The experiment demonstrated that the proposed Ex-MADDPG algorithm can accomplish task assignment in UAV swarm target-attacking scenario efficiently in real-time, verifying its practicality and effectiveness.
6. Conclusions
This paper presents an improved algorithm Ex-MADDPG algorithm based on MADDPG to solve the problem of task assignment in a UAV swarm target-attacking scenario. This algorithm uses mean simulation observation and swarm-synchronization mechanisms to deploy in arbitrary-scale systems, training only a small number of agents. By designing the scalable multi-decision mechanism, this algorithm can maintain its performance in the process of expansion and achieve arbitrary expansion of the number of UAVs. At the same time, the algorithm can achieve task expansion and can complete similar tasks that differ from the training process. The Ex-MADDPG algorithm can be trained once and applied to a large number of task-assignment scenarios, effectively solving the problem of insufficient scalability of the traditional RL/DRL algorithm. Simulation results show that the Ex-MADDPG has obvious advantages over the Hungarian algorithm in terms of assignment performance, fault tolerance, and real-time capabilities. At the same time, the algorithm has good scalability and maintains performance under the condition of number and task expansion. Furthermore, the proposed method proves to be feasible and effective in UAV swarm target attack scenarios in both simulations and practical experiments.
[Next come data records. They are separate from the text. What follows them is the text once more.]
Relaxed structures: Mo(110) on MoN(10−10) (δ-MoN structure)

The metal film is strained to fit the substrate, and the learned potential PET-MAD placed it. DFT then relaxed the substrate's upper half and the film's two nearest planes, with the rest of the film rigid.

The substrate's slab alone (32 Mo and 32 N atoms), relaxed in r2SCAN+rVV10:
64
Lattice="-5.7234 5.6299 0 -5.7234 -5.6299 0 0 0 28.2385" pbc="T T F"
N -7.148 -1.434 5.5
N -7.148 4.196 5.5
N -4.287 -1.444 5.59
N -7.145 1.383 5.603
N -1.422 1.383 5.603
N -4.287 4.186 5.59
Mo -8.536 -2.805 6.243
Mo -8.539 -0.052 6.24
Mo -5.752 -0.058 6.238
Mo -2.816 -0.052 6.24
Mo -8.536 2.825 6.243
Mo -5.752 5.572 6.238
Mo -5.762 -2.807 6.262
Mo -5.762 2.823 6.262
N -10.011 1.391 6.772
N -4.288 1.391 6.772
N -8.572 -1.468 7.829
N -2.849 -1.468 7.829
N -5.728 -1.382 7.83
N -5.728 4.248 7.83
Mo -4.334 -2.847 8.55
Mo -9.959 0.009 8.526
Mo -4.236 0.009 8.526
Mo -4.334 2.783 8.55
Mo -7.099 -2.837 8.59
Mo -7.216 0.021 8.553
Mo -1.493 0.021 8.553
Mo -7.099 2.792 8.59
N -5.723 -4.354 9.42
N -5.723 1.276 9.42
N -8.585 1.454 9.421
N -2.862 1.454 9.421
N -10.007 -1.398 10.233
N -4.283 -1.397 10.233
N -7.152 -1.392 10.27
N -1.429 -1.392 10.27
Mo -8.59 -2.795 11.129
Mo -5.706 -2.826 11.071
Mo -2.867 -2.795 11.129
Mo -5.711 -0.056 11.135
Mo -5.706 2.804 11.071
Mo -5.711 5.574 11.135
Mo -8.59 -0.028 11.152
Mo -2.866 -0.028 11.152
N -7.142 -4.224 11.838
N -4.298 -4.223 11.846
N -7.142 1.406 11.838
N -4.298 1.407 11.846
N -8.582 -1.393 12.909
N -2.858 -1.393 12.909
Mo -7.112 -2.836 13.41
Mo -4.329 -2.833 13.422
Mo -10.057 0.045 13.438
Mo -4.334 0.045 13.438
Mo -7.11 0.051 13.436
Mo -1.387 0.051 13.436
Mo -7.112 2.794 13.41
Mo -4.329 2.797 13.422
N -5.722 -1.399 14.059
N -2.857 1.45 14.083
N -8.58 1.45 14.083
N -5.722 4.231 14.059
N -5.722 -4.21 14.177
N -5.721 1.42 14.177

The strained film alone (36 Mo atoms), relaxed in r2SCAN+rVV10:
36
Lattice="-5.7234 5.6299 0 -5.7234 -5.6299 0 0 0 28.2385" pbc="T T F"
Mo -5.598 -5.018 16.425
Mo -3.69 -3.142 16.425
Mo -6.233 -1.891 16.425
Mo -1.782 -1.265 16.425
Mo -8.777 -0.64 16.425
Mo -4.326 -0.014 16.425
Mo -6.869 1.237 16.425
Mo -2.418 1.862 16.425
Mo -4.962 3.114 16.425
Mo -5.92 -3.455 18.526
Mo -8.463 -2.204 18.526
Mo -4.012 -1.578 18.526
Mo -6.556 -0.327 18.526
Mo -2.104 0.298 18.526
Mo -9.099 0.924 18.526
Mo -4.648 1.549 18.526
Mo -7.192 2.8 18.526
Mo -5.284 4.677 18.526
Mo -5.602 -5.019 20.756
Mo -3.694 -3.142 20.756
Mo -6.238 -1.891 20.756
Mo -1.786 -1.266 20.756
Mo -8.781 -0.64 20.756
Mo -4.33 -0.014 20.756
Mo -6.873 1.237 20.756
Mo -2.422 1.862 20.756
Mo -4.966 3.113 20.756
Mo -5.919 -3.455 22.979
Mo -8.463 -2.204 22.979
Mo -4.012 -1.578 22.979
Mo -6.555 -0.327 22.979
Mo -2.104 0.298 22.979
Mo -9.099 0.924 22.979
Mo -4.648 1.549 22.979
Mo -7.191 2.801 22.979
Mo -5.284 4.677 22.979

In this paper, we propose a scalable reinforcement learning algorithm to address the task assignment problem in variable scenarios, with a particular focus on UAV formation planning. While the current implementation uses the Boids algorithm for formation flying, the UAV formation algorithm is not presented in detail. Therefore, future work will concentrate on the design and implementation of advanced formation planning algorithms to improve the efficiency of target detection and task assignment.